A rush of social enterprise technologies is happening led by start-ups and major technology vendors. Everyone is racing to capitalise on the application of social technology into their application or process. Businesses are starting to realise the opportunity of social business processes with their people, customers and other stakeholders. Suddenly ‘social business’, the ‘social enterprise’ and ‘the future of work’ are hot topics.

In this hype and rush, one thing might just get lost – the creation of real community. The social enterprise must be social.

If you think this is an exaggerated concern, remember that technology does not create value. The value comes from how we use it. I have spent a lot of my time working with customer relationship management systems. In too many cases around the world, these projects are often cited as classic examples of failed technology implementations. Why? Most customer relationship management implementations have little relevance to customers and customer relationship employees. The efforts of vendors and businesses to wrap customers in process, data, leads and insight misses the opportunity to manage customers in a real vibrant profitable relationship. Business objectives get in the way of customer objectives and these systems fail their objectives and their users.

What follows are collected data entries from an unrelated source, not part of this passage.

DFT results

Compound  Symmetry  Case  Method  Remark  Result  measured
ordered Sn<sub>0.5</sub>Ge<sub>0.4375</sub>Si<sub>0.0625</sub>  #156  +1.5% biaxial strain in the (11-20) plane  DFT-PBEsol  -  density of states within about 0.4 eV of the Fermi level 0.169 states/eV per atom; energy relative to the unstrained cell 3.522 meV/atom; mean in-plane stress, positive in tension 1.446 GPa  -
Ba<sub>2</sub>Ir<sub>2</sub>Al<sub>7</sub>Tl  #10  -  DFT-HSE06  doubtful  density of states within about 0.4 eV of the Fermi level 0.260 states/eV per atom  -
Ag<sub>12</sub>Bi<sub>3</sub>Sn  #123  -  vdW-DF  -  density of states within about 0.4 eV of the Fermi level 0.349 states/eV per atom  -
ordered Al<sub>0.5</sub>In<sub>0.5</sub>Bi<sub>2</sub>Se<sub>4</sub>  #10  -  PBEsol+D3(BJ)  -  density of states within about 0.4 eV of the Fermi level 0.379 states/eV per atom  -
Ir<sub>4</sub>CuAuZn<sub>6</sub>  #12  C2/m order  DFT-HSE06  doubtful  density of states within about 0.4 eV of the Fermi level 0.171 states/eV per atom  -
Sc<sub>3</sub>Co<sub>2</sub>Ga  #123  no spin  DFT-PBEsol  -  density of states within about 0.4 eV of the Fermi level 0.625 states/eV per atom; energy relative to the ferromagnetic start 5.23 meV per Co atom  -
Y<sub>2</sub>BiS  #227  -  DFT-r2SCAN  -  density of states within about 0.4 eV of the Fermi level 0.348 states/eV per atom  -
Pt<sub>2</sub>Pd<sub>8</sub>MgInGe<sub>2</sub>  #139  +3.6% biaxial strain in the (001) plane, other dimensions held  BLYP  -  density of states within about 0.4 eV of the Fermi level 0.554 states/eV per atom  -
ordered Ge<sub>4</sub>BiAs<sub>0.5</sub>P<sub>1.5</sub>  #6  -  DFT-PBEsol  -  density of states within about 0.4 eV of the Fermi level 0.389 states/eV per atom  -
Ni<sub>5</sub>Si  #65  spins ferromagnetic  DFT-r2SCAN  -  density of states within about 0.4 eV of the Fermi level 0.818 states/eV per atom; spin polarisation near the Fermi level -44.81 %; largest spin moment on one atom 0.406 μB  -
Sc<sub>3</sub>As<sub>2</sub>Se  #12  Immm order  v2-sregTM  -  density of states within about 0.4 eV of the Fermi level 0.341 states/eV per atom  -
Hf<sub>3</sub>Fe  #62  -  LAK  -  density of states within about 0.4 eV of the Fermi level 0.962 states/eV per atom  -
ordered Mo<sub>0.5</sub>W<sub>0.5</sub>N  #187  at 20 GPa  r2SCAN-L  -  density of states within about 0.4 eV of the Fermi level 0.536 states/eV per atom  -
MgV<sub>2</sub>ZrO<sub>6</sub>  #146  spins alternating (0001) planes  DFT-PBEsol  -  density of states within about 0.4 eV of the Fermi level 0.695 states/eV per atom; spin polarisation near the Fermi level -1.75 %; largest spin moment on one atom 1.471 μB; energy relative to the ferromagnetic start 113.7 meV per V atom  -
Pd<sub>9</sub>AgBi<sub>2</sub>  #123  at 4 GPa  r2SCAN+SOC  -  density of states within about 0.4 eV of the Fermi level 0.598 states/eV per atom  -
MoSbO<sub>5</sub>  #15  at 4 GPa  optB88-vdW  -  density of states within about 0.4 eV of the Fermi level 0.152 states/eV per atom  -
Ti<sub>2</sub>TaMoS<sub>8</sub>  #25  -  rev-vdW-DF2  -  density of states within about 0.4 eV of the Fermi level 0.477 states/eV per atom  -
Ta2VSnSe8  P3m1  -3% uniaxial strain along [11-20]  BEEF-vdW  -  density of states within about 0.4 eV of the Fermi level 0.475 states/eV per atom; spin polarisation near the Fermi level 30.72 %; largest spin moment on one atom 1.297 μB  -
In<sub>5</sub>AlP<sub>3</sub>Sb<sub>3</sub>  #38  +2.4% uniaxial strain along [010]  DFT-r2SCAN  -  density of states within about 0.4 eV of the Fermi level 0.347 states/eV per atom; energy relative to the unstrained cell 4.676 meV/atom; uniaxial stress, positive in tension 2.516 GPa  -
VW<sub>3</sub>S<sub>4</sub>Te<sub>4</sub>  #6  -  SOGGA  -  density of states within about 0.4 eV of the Fermi level 0.324 states/eV per atom  -
HfTiCr4  Pmma  -4.5% uniaxial strain along [100], other dimensions held  DFT-HSE06  -  density of states within about 0.4 eV of the Fermi level 0.430 states/eV per atom; energy relative to the unstrained cell 30.40 meV/atom; uniaxial stress, positive in tension -16.06 GPa  -
ordered MoReS<sub>0.5</sub>Se<sub>3.5</sub>  #8  -1.6% uniaxial strain along [001]  r2SCAN+D3(BJ)  -  density of states within about 0.4 eV of the Fermi level 0.186 states/eV per atom; energy relative to the unstrained cell 2.464 meV/atom; uniaxial stress, positive in tension -2.475 GPa  -
AgAuGa2S8  P-1  -  DFT-r2SCAN  -  density of states within about 0.4 eV of the Fermi level 0.350 states/eV per atom  -
ScGe<sub>3</sub>BiTe<sub>6</sub>  #160  at 2 GPa  v2-sregTM  doubtful: the average over energy may be far from the value at the Fermi level itself, and can even change the other way  density of states within about 0.4 eV of the Fermi level 0.303 states/eV per atom  -
B2 FeCo  #221  -  WC  -  density of states within about 0.4 eV of the Fermi level 0.870 states/eV per atom; spin polarisation near the Fermi level -64.23 %; largest spin moment on one atom 2.786 μB  ordered moment = 3 μB (CuZn type, for Fe, ordered state)
NbNi<sub>3</sub>  #166  -  DFT-r2SCAN  -  density of states within about 0.4 eV of the Fermi level 0.785 states/eV per atom; energy relative to the P21/m structure 41.36 meV/atom  -
BaSrPdAg<sub>3</sub>Ga<sub>4</sub>  #24  -  r2SCAN+D3(BJ)-ATM  -  density of states within about 0.4 eV of the Fermi level 0.506 states/eV per atom  -
PbMn<sub>2</sub>N<sub>3</sub>  #63  -  DFT-PBEsol  -  density of states within about 0.4 eV of the Fermi level 0.584 states/eV per atom  -
SnGe8C7  P3m1  -  DFT-r2SCAN  -  density of states within about 0.4 eV of the Fermi level 0.192 states/eV per atom  -
InBNSb  #156  -  DFT (LDA)  -  density of states within about 0.4 eV of the Fermi level 0.166 states/eV per atom  -
PuTl<sub>3</sub>  #221  +3% biaxial strain in the (111) plane  DFT (LDA)  -  density of states within about 0.4 eV of the Fermi level 1.833 states/eV per atom; largest spin moment on one atom 5.284 μB; energy relative to the unstrained cell 16.21 meV/atom; mean in-plane stress, positive in tension 3.219 GPa  -
TaNb<sub>2</sub>Co<sub>8</sub>Al  #160  -0.5% uniaxial strain along [0001]  DFT-PBEsol  -  density of states within about 0.4 eV of the Fermi level 1.328 states/eV per atom; largest spin moment on one atom 0.001 μB; energy relative to the unstrained cell 0.330 meV/atom; uniaxial stress, positive in tension -1.698 GPa  -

So how do we ensure that the social enterprise remains social?

Here are three thoughts:

  • Encourage real interaction: Questions and answers, back chat, push back, small talk, sports conversation, rapport building, jokes, laughter, entertainment, cynicism and mischief making are all part of the interactions that we have every day. Attempts to build systems or encourage use that exclude this ‘noise’ will fail to engage users. This ‘waste’ often has a real social purpose of creating engagement, enhancing productivity, building trust, sharing insight into others and deepening relationships. These are the gains that most vendors and businesses are looking to achieve by adding social features to their applications. 
  • Embrace community (that means culture, two-way communication, creativity, concerns and occasional chaos): Successful social technologies are built on real community. Successful community is what draws in users and allows the sytem to create value. The community will reflect the common culture of the organisation, the common ways of interacting and doing things. Working with community and culture demands that communication is two-way, creativity in the users is encouraged, community concerns are promptly addressed and the community embraces diversity and occasional chaos. You can treat people like children and lock-out these things with features, policy and tight control. However you will get a community culture that is sterile, users who follow orders and the productivity & engagement of a dictatorship. It is far more powerful to treat the community as adults and guide the culture of your organisation to the benefit of the business and community. 
  • Be part of society and social concerns: The best & most engaging social activity connects to a broader purpose. We all live and work in a broader society that makes decisions on what they think of us and our business. One of the powers of social enterprise solutions is the ability to bring that conversation into the workplace. Make the social enterprise one that can deliver social value beyond the bottom line. The employees, customers and other stakeholders who use the system are looking for this opportunity. 

Social enterprise solutions will need to deliver to business goals to have a continuing role in business. However, ensuring that these solutions create community by remaining human and social is critical to their success.